Review – Dark (British Electric Foundation)

Now essentially the alias of Martyn Ware, since Ian Craig Marsh quit the music business in 2007, BEF’s first album in 22 years isn’t anywhere near as gloomy as its premise of dark cover versions suggests.
While Boy George fnids a beautifully sleazy S&M sadness in ‘I wanna be your dog’, ‘Dark’ excels just as much at playing for high camp, as proved by Russian singer Max Pokrovsky’s take on Abba’s ‘The Day Before You Came’ and Glenn Gregory barking out Frank Sinatra’s ‘It Was A Very Good Year’.
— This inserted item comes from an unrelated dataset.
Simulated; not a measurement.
{"formula": "MoS2", "space_group": "P6_3/mmc", "property": "a dopant's or impurity's charge states, levels and formation energy", "of": {"defect": "Co on Mo's site"}, "series": ["Guests on Mo's site in MoS2 (P6_3/mmc)", "Co on Mo's site in different crystals"], "results": {"r²SCAN+rVV10": {"method": {"name": "r²SCAN+rVV10 supercell at one k-point, searched from several starting structures in PBEsol, corrected for its size, and set against HSE06's band edges, with the energies of the states that are stable or nearly so from a larger supercell of 114 atoms at four k-points", "program": "VASP 6.6.1 for the supercells and the alignment of the band edges, and our DFT code for the host's permittivities, gap in HSE06 and competing phases, with our own scripts for the search, the relaxations and the size correction", "known_error": "As it's run here, against 45 measured levels of 3d metals on a site (19 in Si or Ge), this method was 0.21 eV off on average, or 17% of the gap (101% at worst), and mostly too high, where guessing mid-gap is 24% off. Any that it didn't find in the gap (8) count as at its edge. That missed our pass mark, since it often mistook the change from one guest to another. As it's run here, 30 levels of 3d metals were 0.19 eV from measured ones on average, or 22% of their mean depth, and mostly too high. Any that it didn't find in the gap (1) count as at its edge. The tests of the method as it's run here weren't blind: the calculation, and our rules for which values count, were refined after results on those cases had been seen, though nothing was fitted to them. With earlier builds and no larger supercell, a blind test passed our mark on 28 levels of Ti to Cu, nearly all in tetrahedral semiconductors, whose depths were 0.18 eV from measured ones on average (21% of the mean depth), though both in gaps of over 3.5 eV were 0.8 eV too high. Formation energies were checked only for 8 interstitial 3d metals in Si, and were 0.43 eV (16%) from measured ones on average, and mostly too low.", "formation_energies": "They are VASP's, all lowered by 0.01 eV, which is our DFT code's difference from it on single points at a charge of −1, each with its own elements. That is because VASP's PAW files here are lighter."}, "values": {"host_band_gap_in_HSE06_eV": 1.48, "stable_charges": [1, 0, -1, -2], "transition_levels": [{"charges": "+1/0", "above_valence_band_eV": 0.06, "below_conduction_band_eV": 1.42}, {"charges": "0/-1", "above_valence_band_eV": 0.68, "below_conduction_band_eV": 0.8}, {"charges": "-1/-2", "above_valence_band_eV": 1.02, "below_conduction_band_eV": 0.46}], "formation_energy_with_fermi_level_at_valence_band_top_eV": {"+1": 2.71, "0": 2.77, "-1": 3.45, "-2": 4.47, "-3": 6.26}, "formation_energy_with_fermi_level_in_mid_gap_eV": 2.71, "growth_for_these_energies": {"favours_the_defect": "most", "chemical_potentials_from_elements_at_0_K_eV": {"Co": -0.9, "Mo": -2.31}, "in_equilibrium_with": ["solid CoS₂ from the Materials Project"]}, "unpaired_electrons": {"+1": null, "0": 3, "-1": null, "-2": 5}, "capture_of_a_carrier": {"check_of_the_relaxation_energy": {"method": "r²SCAN+rVV10 in VASP, on its own structures, corrected for each cell's size", "in_the_first_supercell_at_one_k_point_eV": 0.11, "in_114_atoms_with_four_k_points_eV": 0.1}, "charge_before": 0, "captures": "electron", "zero_phonon_line_eV": 0.8, "relaxation_energy_eV": 0.11, "mean_phonon_energy_meV": 27, "huang_rhys_factor": 4.0, "classical_barrier_to_nonradiative_capture_eV": 1.09, "emission_peak_if_radiative_eV": 0.69, "emission_width_at_300_K_eV": 0.18}}, "bader_charges": {"method": "Bader's partition of r²SCAN+rVV10's density in our DFT code, on VASP's structures and spins, in units of e. They are usually much smaller than formal charges.", "by_the_cell's_charge": {"+1": {"guest": 0.7, "atom_that_it_replaces": 1.32, "nearest_neighbours": [{"element": "S", "count": 6, "mean_charge": -0.52, "in_the_perfect_crystal": -0.66}]}, "0": {"guest": 0.75, "atom_that_it_replaces": 1.32, "nearest_neighbours": [{"element": "S", "count": 6, "mean_charge": -0.59, "in_the_perfect_crystal": -0.66}]}, "−1": {"guest": 0.81, "atom_that_it_replaces": 1.32, "nearest_neighbours": [{"element": "S", "count": 6, "mean_charge": -0.64, "in_the_perfect_crystal": -0.66}]}, "−2": {"guest": 0.9, "atom_that_it_replaces": 1.32, "nearest_neighbours": [{"element": "S", "count": 6, "mean_charge": -0.72, "in_the_perfect_crystal": -0.66}]}}}, "second_code": {"method": "Our DFT code repeated the stable states in r²SCAN+rVV10 as single points on VASP's structures and spins, with its own PAW files and its own energies of the elements. It then searched each for a lower electronic state, with the spin free and the atoms held. The structures, the band edges, any change in a larger supercell and any hydrogen-like estimate are taken from the first calculation, so those aren't checked.", "levels_above_valence_band": {"(+1/0)": {"VASP_eV": 0.06, "dft_eV": 0.06, "difference_as_percent_of_the_gap": 0.5}, "(0/−1)": {"VASP_eV": 0.68, "dft_eV": 0.67, "difference_as_percent_of_the_gap": -0.7}, "(−1/−2)": {"VASP_eV": 1.02, "dft_eV": 1.0, "difference_as_percent_of_the_gap": -1.2}}, "formation_energy_from_the_elements_in_mid_gap": {"VASP_eV": 4.13, "dft_eV": 4.12, "difference_as_percent": -0.2}, "search_by_charge": {"+1": "It found no state more than 0.05 eV lower.", "0": "It found no state more than 0.05 eV lower.", "−1": "It found no state more than 0.05 eV lower.", "−2": "It found no state more than 0.05 eV lower."}}}, "HSE06": {"method": {"name": "HSE06 supercell at one k-point, with the atoms relaxed from where r²SCAN+rVV10 left them after a search in PBEsol, and also from where the other hybrid did, and corrected for its size, with r²SCAN+rVV10's changes of energy in a larger supercell of 114 atoms at four k-points", "program": "Our DFT code, after the semilocal runs in VASP 6.6.1, with our own scripts for the search, the relaxations and the size correction", "known_error": "As it's run here, against 45 measured levels of 3d metals on a site (19 in Si or Ge), this method was 0.18 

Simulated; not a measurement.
{"property": "binding energies and charge levels of a defect pair", "host": "α-quartz SiO₂", "formula": "SiO2", "space_group": "P3_221", "defect": "S on a site of O next to an interstitial Li", "symbol": "S_O–Li_i", "method": "The defects' values and the gaps are calculated by DFT, and not measured. The main ones are the hybrid HSE06's, with PBE0's and r²SCAN's beside them where those were obtained. The program is the DFT code, a plane-wave PAW code, at 420 eV, with one mean-value k-point in each supercell. In every functional the cell is held at r²SCAN's lattice, and the host's sites and the distances between them are r²SCAN's. At each charge r²SCAN relaxed many starts in the small cell (sites, bonds made or broken, spins and random moves), and the best of those in the main cell. HSE06 then relaxed the best few at the charges that might be stable, with further starts where a carrier might settle on one atom. PBE0, whose gap is wider, relaxed HSE06's lowest states again. Charged cells have Kumagai and Oba's correction (Phys. Rev. B 89, 195205), by our own code, with the static permittivity. Band edges are the perfect crystal's in the same functional, a hybrid's from a coarse mesh plus r²SCAN's change to a fine one, and they aren't shifted to the measured gap. As a check of the size, r²SCAN's lowest structures were relaxed again in the large cell. There is no spin–orbit coupling, dispersion term or vibrational energy. Each run's spin is collinear and fixed. Open shells with no net spin were tried only on dangling bonds in a covalent crystal, or where some moments had turned over by themselves. Holes on separate anions were mostly tried only with parallel spins, so their net spin is undecided.", "known_error": "Against 60 measured levels of pairs, most of them in Si and none a deep one in an oxide, this method's HSE06 missed by 0.09 eV on average and by at most 0.42, so close levels or spins may be in the wrong order, and 14 of the 60 came out metastable or at or beyond a band's edge. Against 18 measured binding energies HSE06 missed by 0.21 eV on average and by at most 0.74, nearly always binding too strongly. Other functionals' values weren't checked against measurements. Levels in wide-gap oxides and nitrides are probably less sure, since they move with the share of exact exchange. The large cell moved about 95% of r²SCAN's levels and bindings by 0.09 eV or less, though it tends to move a layered host's further. Searching 61 defects again, with three times the random moves, found a lower state in HSE06 for 5 of them, by 0.2 to 0.5 eV, and at 7 of 183 stable charges.", "definitions": "The two parts are nearest neighbours of their kinds of site, and an interstitial lies beside its partner or on an atom beside it. A binding energy is the separate parts' energy less the pair's, so it's positive where they attract. At a fixed charge the parts share it in the cheapest way that their counted states allow, which may leave a hole (h⁺) or an electron (e⁻) to the crystal. At a given Fermi level each has its own stable charge, and electrons come and go at that level. A neutral defect is the lowest of its neutral state and its charged ones with their carriers given to the crystal, at the band's edge or self-trapped. Each charge has the lowest sites, shape and spin that were found for it, so a level may join states on unlike sites. Levels are thermodynamic. Stable charges, structures and unlabelled values are HSE06's. A level at or just beyond an edge is of a localised state, and may lie inside the real gap, above all where HSE06's is too narrow. Another functional's values are for the same charges, from its own valence band, and may lie outside its own gap. They're left out where no such state was obtained in it, or its lowest isn't counted. A state isn't counted if a carrier has over 30% of its weight spread on the far half of the atoms, so shallow, hydrogen-like levels are missing, and such a donor or acceptor shows as charged across the gap. Nor is one in which the host breaks down at an extreme charge, by joining its anions with more holes than the parts bring or by further atoms leaving their sites, though most that have a milder charge's shape do count, as do most pairs with v_O at +2. Such states weren't searched in full. A state's energy is its cell's less the perfect cell's, with its electrons exchanged at the valence band's top and no reservoir for its atoms. Its nearest atoms are in Å from its middle. An atom's moment is the spin in its share of the cell, which can be a neighbour's dangling bond's. A small v is a vacancy.", "notes_with_values_in_HSE06_unless_they_name_another_method": ["Some of these results are doubtful; see the notes after them."], "band_gap_eV": {"HSE06": 7.78, "PBE0": 8.55, "r2SCAN": 6.6}, "binding_energies": {"at_fixed_charge": [{"reaction": "S_O(0) + Li_i(+1) → S_O–Li_i(+1)", "binding_eV": {"HSE06": -0.51, "PBE0": -0.51, "r2SCAN": -0.51}}, {"reaction": "S_O(0) + Li_i(-1) → S_O–Li_i(-1)", "binding_eV": {"HSE06": 0.73, "PBE0": 0.73, "r2SCAN": 0.71, "r2SCAN_in_the_large_cell": 0.74}}], "by_fermi_level_in_HSE06": [{"fermi_level": "the valence band's top", "reaction": "S_O(+2) + Li_i(+1) + 2 e⁻ → S_O–Li_i(+1)", "doubt": "Undecided, since in HSE06 it would move by -0.8 eV with the rearranged states that aren't counted.", "binding_eV": {"HSE06": -2.1}}, {"fermi_level": "mid-gap", "reaction": "S_O(0) + Li_i(+1) → S_O–Li_i(+1)", "binding_eV": {"HSE06": -0.51}}, {"fermi_level": "the conduction band's bottom", "reaction": "S_O(0) + Li_i(-1) → S_O–Li_i(-1)", "binding_eV": {"HSE06": 0.73}}], "between_neutral_defects_in_HSE06": {"binding_eV": {"HSE06": 0.06}, "with_their_carriers_in_the_crystal": []}}, "stable_charges_in_HSE06": [1, -1], "charge_transition_levels": [{"transition": "(+1/-1)", "above_valence_band_eV": {"HSE06": 6.15, "PBE0": 6.54, "r2SCAN": 5.28}, "below_conduction_band_in_HSE06_eV": 1.64}], "levels_of_metastable_charges_between": [{"transition": "(+1/0)", "above_valence_band_eV": {"HSE06": 6.86, "r2SCAN": 5.87}, "below_conduction_band_in_HSE06_eV": 0.92}, {"transition": "(0/-1)", "above_valence_band_eV": {"HSE06": 5.43, "r2SCAN": 4.69}, "below_conduction_band_in_HSE06_eV": 2.35}], "parts_alone": {"S_O": {"stable_charges_in_HSE06": [2, 1, 0], "charge_transition_levels": [{"transition": "(+2/+1)", "above_valence_band_eV": {"HSE06": 0.05, "PBE0": 0.44, "r2SCAN": -0.95, "r2SCAN_in_the_large_cell": -1.18}, "below_conduction_band_in_HSE06_eV": 7.74}, {"transition": "(+1/0)", "above_valence_band_eV": {"HSE06": 1.55, "PBE0": 1.94, "r2SCAN": 0.78, "r2SCAN_in_the_large_cell": 0.77}, "below_conduction_band_in_HSE06_eV": 6.23}], "levels_at_or_just_beyond_an_edge_in_HSE06": [{"transition": "(0/-1)", "above_valence_band_eV": {"HSE06": 8.1, "PBE0": 8.5, "r2SCAN": 7.15, "r2SCAN_in_the_large_cell": 7.15}, "below_conduction_band_in_HSE06_eV": -0.31, "below_conduction_band_in_PBE0_eV": 0.05}]}, "Li_i": {"stable_charges_in_HSE06": [1, -1], "charge_transition_levels": [{"transition": "(+1/-1)", "above_valence_band_eV": {"HSE06": 6.76, "PBE0": 7.16, "r2SCAN": 5.89, "r2SCAN_in_the_large_cell": 5.89}, "below_conduction_band_in_HSE06_eV": 1.02}], "levels_of_metastable_charges_between": [{"transition": "(+1/0)", "above_valence_band_eV": {"HSE06": 7.43, "r2SCAN": 6.48}, "below_conduction_band_in_HSE06_eV": 0.35}, {"transition": "(0/-1)", "above_valence_band_eV": {"HSE06": 6.1, "r2SCAN": 5.29}, "below_conduction_band_in_HSE06_eV": 1.69}]}}, "states": [{"method": "HSE06", "charge": 1, "stable_for_fermi_levels_eV": [0.0, 6.15], "net_spin_μB": 0, "structure": "One S lies 0.51 Å from a 2-fold site of O, with 2 Si at 2.09 to 2.10 Å and 1 Li at 2.25 Å. One Li lies between the sites, with 3 O at 1.90 to 2.01 Å, 1 S at 2.25 Å and 2 Si at 2.44 to 2.60 Å. Those two atoms are 2.25 Å apart.", "energy_eV": {"HSE06": -543.459}, "of_which_Kumagai_Oba_correction_eV": 0.476, "nearest_atoms": ["S 0.61 0.91 0.25", "Li -0.61 -0.91 -0.25", "O 0.13 -2.63 -0.54", "O -1.86 -0.09 1.08", "O -1.68 -1.51 -1.84", "Si -1.38 1.41 0.63", "Si 1.58 1.60 -1.49"]}, {"method": "HSE06", "charge": 0, "stable_for_fermi_levels_eV": null, "net_spin_μB": 1, "structure": "One Si lies between the sites, with 3 O at 1.58 to 1.66 Å and 1 Li at 2.61 Å. One S lies 0.58 Å from a 2-fold site of O, with 1 Si at 2.01 Å and 1 Li at 2.19 Å. One Li lies between the sites, with 3 O at 1.91 to 2.09 Å, 1 S at 2.19 Å and 1 Si at 2.61 Å. A 4-fold site of Si is empty, 1.33 Å from the Si, 1.81 Å from the S and 1.69 Å from the Li. Its largest moments, in μB, are 0.62 on Si.", "energy_eV": {"HSE06": -536.596}, "of_which_Kumagai_Oba_correction_eV": 0}, {"method": "HSE06", "charge": -1, "stable_for_fermi_levels_eV": [6.15, 7.78], "net_spin_μB": 0, "structure": "One Si lies between the sites, with 3 O at 1.63 to 1.73 Å. One S lies 0.62 Å from a 2-fold site of O, with 1 Si at 2.00 Å and 1 Li at 2.20 Å. One Li lies between the sites, with 3 O at 1.93 to 2.02 Å and 1 S at 2.20 Å. A 4-fold site of Si is empty, 1.79 Å from the Si, 1.85 Å from the S and 1.48 Å from the Li.", "energy_eV": {"HSE06": -531.164}, "of_which_Kumagai_Oba_correction_eV": 0.203, "nearest_atoms": ["Si -1.53 0.87 0.78", "S 1.76 -0.30 -0.11", "Li -0.25 -0.86 -0.78", "O -0.15 1.57 1.29", "O -1.29 0.78 -0.93", "O -1.12 -0.81 0.94", "Si 2.66 0.51 -1.70", "O -0.56 -2.26 -2.20", "O -2.63 -0.86 3.04"], "next_state_found": {"method": "HSE06", "higher_by_eV": {"HSE06": 0.05}, "net_spin_μB": 0, "structure": "One Si lies between the sites, with 3 O at 1.66 to 1.71 Å and 1 Li at 2.62 Å. One S lies 0.62 Å from a 2-fold site of O, with 1 Si at 1.98 Å and 1 Li at 2.28 Å. One Li lies between the sites, with 3 O at 1.90 to 2.05 Å, 1 S at 2.28 Å and 2 Si at 2.60 to 2.62 Å. A 4-fold site of Si is empty, 1.85 Å from the Si, 1.79 Å from the S and 1.48 Å from the Li."}}], "search": {"charges_tried": [-3, -2, -1, 0, 1, 2, 3], "r2SCAN_relaxations_in_the_small_cell": 343, "r2SCAN_relaxations_in_the_main_cell": 36, "HSE06_relaxations": 16}, "host_crystal": {"lattice": "relaxed in r²SCAN", "primitive_cell_Å": ["4.9208 0.0000 0.0000", "-2.4604 4.2615 0.0000", "0.0000 0.0000 5.4165"], "atoms_Å": ["Si 2.3079 0.0000 3.6110", "Si -1.1539 1.9987 1.8055", "Si 1.3064 2.2628 0.0000", "O -1.0889 3.1153 2.9720", "O 0.3069 1.7608 1.1665", "O 0.7820 3.6469 4.7775", "O 3.2424 0.6146 2.4444", "O 1.3715 1.1462 4.2499", "O 2.7673 2.5007 0.6389"], "static_permittivity_in_r2SCAN_xx_yy_zz": [4.4, 4.4, 4.6], "supercells": {"small": {"atoms": 72, "nearest_image_Å": 10.1}, "main": {"atoms": 144, "nearest_image_Å": 13, "matrix": [[-2, 1, 0], [-2, -3, 0], [2, 1, 2]], "k_point": [0.23, -0.23, -0.25]}, "large": {"atoms": 288, "nearest_image_Å": 16.9}}}, "notes_on_the_results": {"notes_with_values_in_HSE06_unless_they_name_another_method": ["S_O–Li_i(+1) was, in r²SCAN, 0.53 eV lower with its parts further apart, which isn't counted.", "S_O–Li_i(0) has more of the host's atoms off their sites than at +1, so its further carriers may be held by the rearranged host as much as by the defect.", "S_O–Li_i(-1) has more of the host's atoms off their sites than at +1, so its further carriers may be held by the rearranged host as much as by the defect.", "No state of S_O–Li_i(+2) was found, as each relaxation that ended had changed it into other defects or distorted the whole cell.", "S_O(+2) moves, in r²SCAN, by +0.23 eV in the large cell, so its energy isn't converged with the size.", "As the cell gives it, S_O would also take the charge -2 within 0.3 eV of the conduction band. That isn't counted, as those electrons may be the host's own, and so may those of any level as near to that band.", "S_O(-2) has a state in which atoms of the host have left their sites to take the further electrons, which isn't counted. It would lie under the more positive charges for a Fermi level above 7.66 eV.", "S_O(+2) has a state in which atoms of the host have joined or left their sites, which isn't counted, whether the host or a guest holds the further holes. It would lie under the less positive charges for a Fermi level below 0.45 eV. The state that is given lies 0.40 eV above it.", "S_O(+3) has a state in which atoms of the host have joined or left their sites, which isn't counted, whether the host or a guest holds the further holes. It would lie under the less positive charges for a Fermi level below 0.45 eV.", "S_O(+4) has a state in which atoms of the host have joined or left their sites, which isn't counted, whether the host or a guest holds the further holes. It would lie under the less positive charges for a Fermi level below 0.17 eV.", "Li_i(-1) has more of the host's atoms off their sites than at +1, so its further carriers may be held by the rearranged host as much as by the defect."]}, "run_times": ["search of many r²SCAN relaxations, four at a time, in the small cell, 10 runs (72 to 73 atoms): 322 to 1,385 s each on 16 vCPUs (AMD EPYC).", "r²SCAN relaxation, in the main cell, 37 runs: 29 to 292 s each on 8 vCPUs (AMD EPYC, Intel Xeon).", "HSE06 band edges, in the primitive cell (9 atoms): 14 s on 32 vCPUs (AMD EPYC).", "r²SCAN band edges, in the primitive cell, 2 runs (9 atoms): 5 to 16 s each on 32 vCPUs (AMD EPYC).", "HSE06 relaxation, in the main cell, 17 runs: 5 to 22 s each on one H100.", "r²SCAN relaxation, in the large cell: 27 s on 32 vCPUs (AMD EPYC).", "r²SCAN relaxation, in the large cell, 2 runs: 7 to 10 s each on one H100.", "PBE0 relaxation, in the main cell, 3 runs: 5 to 6 s each on one H100.", "PBE0 band edges, in the primitive cell (9 atoms): 12 s on 32 vCPUs (AMD EPYC)."]}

The female vocals on display are generally less successful. Noisette’s Shingai Shoniwa desecrates ‘God Only Knows’, Polly Scattergood doiing Dusty Springfield’s ‘The Look Of Love’ redefines twee. And Sarah Jane Morris is on jazz autopilot as she runs through the anodyne ‘Don’t Wanna Know’. The exception is ex-Long Blondes singer Kate Jackson’s spirited version of Blondie’s ‘Picture This’.

Inevitably, when relying on guest vocalists, the results are mixed, but ‘Dark’ is almost worth the entrance fee alone for Green Gartside’s life-affirming ‘(Didn’t I) Blow Your Mind This Time’. And who couldn’t celebrate Kim Wilde returning to her day job so joyously on Stevie Wonder’s ‘Every Time I See You I Go Wild’?